• TEXT SEGMENT
"""
As Student’s \(t\) distribution, the chi-square \(\chi^2\) distribution has one parameter, degrees of freedom \(df\). To denote a specific chi-square distribution, we write \(\chi^2_{df}\) like \(\chi^2_{2}\) for a chi-square distribution or variable with degrees of freedom two. Figure 18.1 shows \(\chi^2\) distributions with varying degrees of freedom. It is in general a right-skewed distribution, but it gets more and more symmetric as \(df\) gets larger. Also, the \(\chi^2\) distribution is defined over positive numbers, one hint why we use it for inferring variances because variance is non-negative, but normal or \(t\) distribution is defined on the whole real line.
"""
• WORK ORDER 1
Answer these questions from the passage on the chi-square distribution.
(a) What is the one parameter of the chi-square distribution?
(b) What does Figure 18.1 show?
(c) On what set is the normal or \(t\) distribution defined?
• WORK ORDER 2
In one to three sentences, explain why, according to the passage on the chi-square distribution, the set over which the \(\chi^2\) distribution is defined offers a hint about its use for inferring variances.

• DATA EXCERPT
"""
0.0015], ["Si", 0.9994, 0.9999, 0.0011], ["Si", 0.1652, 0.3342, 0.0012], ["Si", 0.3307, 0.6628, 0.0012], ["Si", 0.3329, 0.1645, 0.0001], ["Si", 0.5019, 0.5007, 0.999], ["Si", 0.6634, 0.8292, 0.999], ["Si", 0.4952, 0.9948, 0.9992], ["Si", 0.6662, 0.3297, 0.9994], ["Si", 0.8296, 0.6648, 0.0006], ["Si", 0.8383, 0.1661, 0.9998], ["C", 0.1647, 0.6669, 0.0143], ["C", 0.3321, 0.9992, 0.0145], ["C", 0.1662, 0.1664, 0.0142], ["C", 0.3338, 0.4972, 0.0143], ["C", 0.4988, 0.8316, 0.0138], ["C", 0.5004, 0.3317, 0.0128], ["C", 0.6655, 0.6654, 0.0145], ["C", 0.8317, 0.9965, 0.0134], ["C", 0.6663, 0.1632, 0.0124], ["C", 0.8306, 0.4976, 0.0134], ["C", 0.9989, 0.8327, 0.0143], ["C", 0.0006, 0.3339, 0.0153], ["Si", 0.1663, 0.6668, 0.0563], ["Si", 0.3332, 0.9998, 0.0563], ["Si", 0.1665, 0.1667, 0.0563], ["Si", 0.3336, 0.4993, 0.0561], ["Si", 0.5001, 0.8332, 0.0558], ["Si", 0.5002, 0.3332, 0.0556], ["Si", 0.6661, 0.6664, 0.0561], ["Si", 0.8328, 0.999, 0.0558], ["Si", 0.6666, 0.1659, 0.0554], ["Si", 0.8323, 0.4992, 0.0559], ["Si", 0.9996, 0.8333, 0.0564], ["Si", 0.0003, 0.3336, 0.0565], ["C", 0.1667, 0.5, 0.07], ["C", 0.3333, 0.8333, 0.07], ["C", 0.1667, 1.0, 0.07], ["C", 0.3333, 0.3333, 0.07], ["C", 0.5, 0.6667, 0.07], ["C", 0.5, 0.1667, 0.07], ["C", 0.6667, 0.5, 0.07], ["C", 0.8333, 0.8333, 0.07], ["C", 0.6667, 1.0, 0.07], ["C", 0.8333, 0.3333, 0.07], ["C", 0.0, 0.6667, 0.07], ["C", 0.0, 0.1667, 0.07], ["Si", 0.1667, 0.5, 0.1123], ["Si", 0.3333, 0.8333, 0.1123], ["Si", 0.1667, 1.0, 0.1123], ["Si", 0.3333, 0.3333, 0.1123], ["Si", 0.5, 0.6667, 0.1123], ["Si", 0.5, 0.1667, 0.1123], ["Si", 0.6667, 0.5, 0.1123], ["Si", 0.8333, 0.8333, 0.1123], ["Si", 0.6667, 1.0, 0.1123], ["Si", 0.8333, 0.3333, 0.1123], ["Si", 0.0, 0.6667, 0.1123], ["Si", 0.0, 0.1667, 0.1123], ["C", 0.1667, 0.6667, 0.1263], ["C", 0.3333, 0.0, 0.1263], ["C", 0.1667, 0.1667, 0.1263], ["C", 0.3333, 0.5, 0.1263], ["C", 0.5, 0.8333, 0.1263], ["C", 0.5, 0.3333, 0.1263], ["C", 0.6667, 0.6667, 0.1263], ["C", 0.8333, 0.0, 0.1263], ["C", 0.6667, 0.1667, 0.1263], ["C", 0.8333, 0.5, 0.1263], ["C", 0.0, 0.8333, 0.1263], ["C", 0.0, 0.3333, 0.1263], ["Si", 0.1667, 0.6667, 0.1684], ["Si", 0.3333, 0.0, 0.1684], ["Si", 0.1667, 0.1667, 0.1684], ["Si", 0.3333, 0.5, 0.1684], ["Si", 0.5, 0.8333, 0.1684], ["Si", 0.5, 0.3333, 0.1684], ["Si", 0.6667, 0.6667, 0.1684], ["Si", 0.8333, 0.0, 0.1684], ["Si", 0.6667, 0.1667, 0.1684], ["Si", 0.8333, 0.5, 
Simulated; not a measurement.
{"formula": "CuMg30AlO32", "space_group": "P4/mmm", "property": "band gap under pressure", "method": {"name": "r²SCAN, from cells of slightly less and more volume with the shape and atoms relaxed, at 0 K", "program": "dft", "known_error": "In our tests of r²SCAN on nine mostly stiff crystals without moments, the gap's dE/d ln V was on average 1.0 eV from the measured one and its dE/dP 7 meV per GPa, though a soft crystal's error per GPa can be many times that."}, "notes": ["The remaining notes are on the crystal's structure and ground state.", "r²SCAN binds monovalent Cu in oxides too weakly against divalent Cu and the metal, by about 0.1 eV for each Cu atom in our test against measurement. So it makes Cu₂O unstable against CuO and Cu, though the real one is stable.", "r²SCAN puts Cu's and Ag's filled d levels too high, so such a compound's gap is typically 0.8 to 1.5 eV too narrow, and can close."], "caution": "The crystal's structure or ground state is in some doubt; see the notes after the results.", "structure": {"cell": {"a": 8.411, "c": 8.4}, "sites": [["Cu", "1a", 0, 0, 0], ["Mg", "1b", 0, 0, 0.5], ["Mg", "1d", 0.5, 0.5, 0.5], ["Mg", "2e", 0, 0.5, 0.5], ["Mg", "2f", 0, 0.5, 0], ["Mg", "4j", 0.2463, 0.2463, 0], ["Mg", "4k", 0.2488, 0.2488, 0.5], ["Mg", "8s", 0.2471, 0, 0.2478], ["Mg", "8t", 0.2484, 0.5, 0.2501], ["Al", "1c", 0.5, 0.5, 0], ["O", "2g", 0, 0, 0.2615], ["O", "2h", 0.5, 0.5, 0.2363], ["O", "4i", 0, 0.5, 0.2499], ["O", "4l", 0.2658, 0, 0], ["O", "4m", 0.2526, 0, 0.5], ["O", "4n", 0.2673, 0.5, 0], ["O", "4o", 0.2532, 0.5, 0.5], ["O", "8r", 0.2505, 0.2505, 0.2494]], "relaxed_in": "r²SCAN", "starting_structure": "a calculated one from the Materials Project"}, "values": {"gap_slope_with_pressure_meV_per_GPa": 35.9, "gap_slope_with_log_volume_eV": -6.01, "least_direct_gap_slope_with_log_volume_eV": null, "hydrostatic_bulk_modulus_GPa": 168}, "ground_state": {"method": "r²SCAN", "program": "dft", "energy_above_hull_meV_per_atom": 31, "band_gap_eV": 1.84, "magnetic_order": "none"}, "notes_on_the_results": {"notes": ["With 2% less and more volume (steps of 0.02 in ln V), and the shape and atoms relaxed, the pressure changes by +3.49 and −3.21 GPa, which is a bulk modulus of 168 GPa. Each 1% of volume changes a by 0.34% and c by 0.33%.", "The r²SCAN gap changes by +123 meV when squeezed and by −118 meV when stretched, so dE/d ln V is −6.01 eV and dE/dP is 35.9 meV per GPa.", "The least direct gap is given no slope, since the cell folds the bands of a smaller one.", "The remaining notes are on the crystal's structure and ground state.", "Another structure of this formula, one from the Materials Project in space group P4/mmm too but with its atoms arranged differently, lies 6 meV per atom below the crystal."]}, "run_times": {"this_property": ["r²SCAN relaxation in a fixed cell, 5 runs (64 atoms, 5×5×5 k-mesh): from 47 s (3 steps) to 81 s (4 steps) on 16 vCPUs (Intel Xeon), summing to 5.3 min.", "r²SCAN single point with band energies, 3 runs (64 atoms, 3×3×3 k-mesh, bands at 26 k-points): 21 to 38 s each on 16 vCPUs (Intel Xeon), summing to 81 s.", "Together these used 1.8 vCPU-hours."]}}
"""
• ANSWER BOX 1
(a) Degrees of freedom, \(df\).
(b) \(\chi^2\) distributions with varying degrees of freedom.
(c) The whole real line.

• ANSWER BOX 2
The \(\chi^2\) distribution is defined over positive numbers, and variance is non-negative. The normal or \(t\) distribution, by contrast, is defined on the whole real line.